Except for minor wording differences, the Amazon Personalize specific insights are the same as the single dataset insights you might generate when you analyze your data with Amazon Personalize. For example, the insights report in Data Wrangler includes insights such as "The Item interactions dataset has only X unique users with two or more interactions." But it doesn't include insights like "X% of items in the Items dataset have no interactions in the Item interactions dataset."
For a list of possible Amazon Personalize specific insights, see the insights that don't reference multiple datasets in Data insights.
Report examples
The look and feel of the Amazon Personalize report is the same as the general insights report in Data Wrangler. For examples of the general insights report, see Get Insights On Data and Data Quality in the Amazon SageMaker Developer Guide. The following example shows how the summary section of a report for an Item interactions dataset. It includes dataset statistics and some possible high priority Item interactions dataset warnings.
The following example shows how the feature details section for an EVENT_TYPE column of an Item interactions dataset might appear in a report.
Generating the report
To generate the Data Quality and Insights Report for Amazon Personalize, you choose Get data insights for your transform and create an analysis.
To generate Data Quality and Insights Report for Amazon Personalize
-
Choose the + option for the transform you are analyzing. If you haven't added a transform, choose the + for the Data types transform.
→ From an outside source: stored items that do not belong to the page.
DFT results

At the N12-SX level, tetragonal Cs₂MgPbP₂ (space group P4̄m2) shows a theoretical band gap of 0.00 eV.
According to DFT (LDA), tetragonal Nb₂MnPd₉ (space group P4/mmm) has a magnetic moment of 0.42 μB/atom.
According to HSE06+BSE, ScAl3N4 (space group R3m) has a binding energy of the lowest direct exciton of 0.640 eV, an energy of the lowest bright exciton of 3.820 eV and a refractive index at 589 nm with excitons of 2.365.
At the PET-OMat-S (machine-learned potential) level, rhombohedral Nb₆Cu₇ (space group R3̄m) shows a volume of 14.8 Å³/atom.
At the DFT-r2SCAN level, Pd3Pt3Al8 (space group P2/m) shows a formation energy of -0.77 eV/atom.
According to PBEsol+SOC, L12 Pt₃Al (-0.8% biaxial strain in the (110) plane) has a theoretical band gap of 0.00 eV.
According to DFT-HSE06, orthorhombic GeSi₅ (space group Fmm2) (on the lattice of SnSi5) has a theoretical smallest direct gap of 0.849 eV.
At the DFT-r2SCAN level, orthorhombic Ta₇W (space group Cmmm) (+1% uniaxial strain along [100]) shows a density of states within about 0.2 eV of the Fermi level of 1.162 states/eV per atom, an energy relative to the unstrained cell of 0.919 meV/atom and a uniaxial stress, positive in tension of 1.437 GPa.
According to DFT-r2SCAN, V5Ru2Fe (space group I4/mmm) (+2% uniaxial strain along [001], other dimensions held) has a theoretical band gap of 0.00 eV.
At the AM05 level, tetragonal Ru₄PtGa₅ (space group P4/mmm) shows a density of states within about 0.2 eV of the Fermi level of 0.703 states/eV per atom.
According to SCAN+rVV10, tetragonal Tl₂NbO₃F (space group I4mm) (remark: doubtful) has an electron effective mass of 0.48 m_e.
According to DFT-r2SCAN, cubic La₂SbTe (space group Fd3̄m) has a theoretical band gap of 0.00 eV.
Calculated properties

At the DFT-PBE level, Cl6CsLi4Rb (space group C2/m) shows a first-shell ⟨d⟩ at the Cl site of 2.538 Å.

According to DFT-PBE, ordered Cs0.5Rb0.5Cl4 (space group Pc) has a first-shell ⟨d⟩ at the Cl site of 2.320 Å.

Computed values

monoclinic Mg-Al-Cd compound Mg3Al3Cd (#8) by DFT-LDA -> avg. distance from Al to its 12 NNs 2.962 angstrom, avg. distance from Cd to its 12 NNs 3.023 angstrom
Simulation summary

CoAl5(BO3)6 in P21/c by r²SCAN -> heat of formation -2.78 eV per atom
CuAuAs2Te2 in No. 9, (111) surface by r2SCAN+rVV10 -> surface formation energy 0.47 J/m²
DFT results

Ga3AlSb3As in Pm by r2SCAN -> average bond length from Sb to its 4 closest atoms 2.641 angstrom, average bond length from As to its 4 closest atoms 2.529 angstrom
Ga₃Al₂Bi₃Sb₂ in C2 by r2SCAN -> average bond length from Sb to its 4 closest atoms 2.673 angstrom, average bond length from Bi to its 4 closest atoms 2.746 angstrom
InGa₃Sb₂As₂ in Pm by r2SCAN -> average bond length from Sb to its 4 closest atoms 2.680 angstrom, average bond length from As to its 4 closest atoms 2.535 angstrom
ScAl₄Sb₂P₃ in P1 by PBEsol -> average bond length from Sb to its 4 closest atoms 2.690 angstrom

- Gd3In (space group Pm-3m, No. 221): GGA-PBE energy of formation -0.31 eV per atom
- Cs2NaAlP2 (space group Ibam, No. 72): r²SCAN energy of formation -0.70 eV per atom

Simulation summary

At the DFT-HSE06 level, Ga on Si's site next to N on O's site in alpha-quartz SiO2 (P3221) (charge 0, spin 1, about C1 symmetry, nucleus: O with 2 Si at 1.59 to 1.63 Å, 2.7 Å from the atom with the most spin) shows a net p-electron spin within the atom's projector augmented-wave sphere of 0.012 electrons.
Simulation summary

Q: What does r2SCAN+U+rVV10 give for cobaltic oxide in No. 12?
A: The exfoliation energy is 29.0 meV/Å².

Q: What does HSE06 give for Zn2Be3Ge2Si3N10 in No. 26?
A: The calculated direct band gap is 4.53 eV.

First-principles data

Within DFT-r2SCAN, S-site N (4-fold site) in Ag2V3S6Te (P-62m) (5.56% N-doped) (remark: doubtful: the result may have an error that comes from the set-up or the analysis) is found to have a ⟨d_NN⟩ (dopant site, 4-fold coordination) of 2.049 Å.
Within OFR2, Ta-site Hf in Ta2Ir6B (Fm-3m) (1 in every 8 substituted) is found to have a density of states within about 0.4 eV of the Fermi energy of 0.475 states/eV per atom.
Simulation summary

At the WC level, BeMg₃Te₃S [Cm] (remark: doubtful: it includes the strain energy of another functional's geometry) shows a mixing enthalpy with respect to Cm BeMg₃Te₄ and Cm BeMg₃S₄ of -0.203 meV atom⁻¹.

Calculated properties

Within PBEsol, tetragonal Fe-Co compound FeCo₄ (No. 139) is found to have a bulk modulus B0 of 224 GPa.
Within PBEsol, tetragonal Th-Sc compound ThSc (No. 123) is found to have a bulk modulus B0 of 58 GPa.
hexagonal K-Na-Ba compound KNa₄Ba (No. 187) was studied in PBEsol, where its bulk modulus B0 equals 8 GPa.
Within PBE, beta-Mn₂V₂O₇ (remark: not the ground state) is found to have a bulk modulus B0 of 100 GPa.
Within PET-OMat-S (machine-learned potential), Ti2SiTe6 (C2/m) is found to have a bulk modulus B0 of 19 GPa.
Within PBE+D3(BJ), monoclinic CaMg₃Cl₈ (calcium magnesium chloride) (No. 12) is found to have a bulk modulus B0 of 20 GPa.
Within PET-OMat-S (machine-learned potential), Ta3W4Mo (Pmm2) is found to have a bulk modulus B0 of 240 GPa.
GaAlSe3 (R3c) was studied in PBEsol, where its bulk modulus B0 equals 78 GPa.
Within EAM (force field), trigonal Co-Ni-Cu-Al compound CoNiCu₂Al₆ (No. 156) is found to have a bulk modulus B0 of 89 GPa.
Ba2SrCaTi4O12 (I4/mmm) was studied in MACE-MPA-0 (machine-learned potential), where its bulk modulus B0 equals 174 GPa.
monoclinic CoPdSi₂ (cobalt palladium silicide) (No. 4) was studied in PET-OMat-S (machine-learned potential), where its bulk modulus B0 equals 182 GPa.
tetragonal SrCdGeTe₄ (No. 111) was studied in PET-OMat-S+D3(BJ) (machine-learned potential), where its bulk modulus B0 equals 26 GPa.
triclinic YScGeSiO₇ (No. 1) was studied in SevenNet-0 (machine-learned potential), where its bulk modulus B0 equals 129 GPa.
monoclinic AlGa₅As₆ (aluminum gallium arsenide) (No. 8) was studied in PET-OMat-S (machine-learned potential), where its bulk modulus B0 equals 61 GPa.
trigonal SrCd₂PSb (No. 156) was studied in PBEsol, where its bulk modulus B0 equals 50 GPa.
Within LDA, orthorhombic ordered Ga₀.₈Al₀.₂Sb (No. 44) is found to have a bulk modulus B0 of 56 GPa.
rhombohedral ordered In₀.₈Ga₀.₂Sb (No. 160) was studied in MACE-MPA-0 (machine-learned potential), where its bulk modulus B0 equals 42 GPa.
When Si (Fd-3m) is measured, the bulk modulus is 99 GPa (diamond). Within PBE, Si-I is found to have a bulk modulus B0 of 89 GPa.
Sr3Zn6Sb2As4 (C2/m) was studied in PET-OMAD-S (machine-learned potential), where its bulk modulus B0 equals 54 GPa.
Within PBE, tetragonal ordered Ga₀.₈Al₀.₂P (No. 82) is found to have a bulk modulus B0 of 78 GPa.
Within PBEsol, Si3Ge5 (P-43m) is found to have a bulk modulus B0 of 78 GPa.
Within MACE-MPA-0 (machine-learned potential), orthorhombic Co-Ni-Al compound CoNi₄Al₅ (No. 65) is found to have a bulk modulus B0 of 174 GPa.
Within PET-OMAD-S+D3(BJ) (machine-learned potential), monoclinic Bi₄Sb₄Se₃S₃Te₆ (No. 6) is found to have a bulk modulus B0 of 48 GPa.
Within PET-OMAD-S (machine-learned potential), rhombohedral InGaAl₂Se₆ (indium gallium aluminum selenide) (No. 146) is found to have a bulk modulus B0 of 73 GPa.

Data Wrangler adds this transform automatically to your flow.
-
Choose Get data insights. The Create analysis panel displays.
-
For Analysis type, choose Data Quality and Insights Report for Amazon Personalize.
-
For Dataset type, choose the type of Amazon Personalize dataset you are analyzing.
-
Optionally choose Run on full data. By default, Data Wrangler generates insights on only a sample of your data.
-
Choose Create. When analysis completes, the report appears.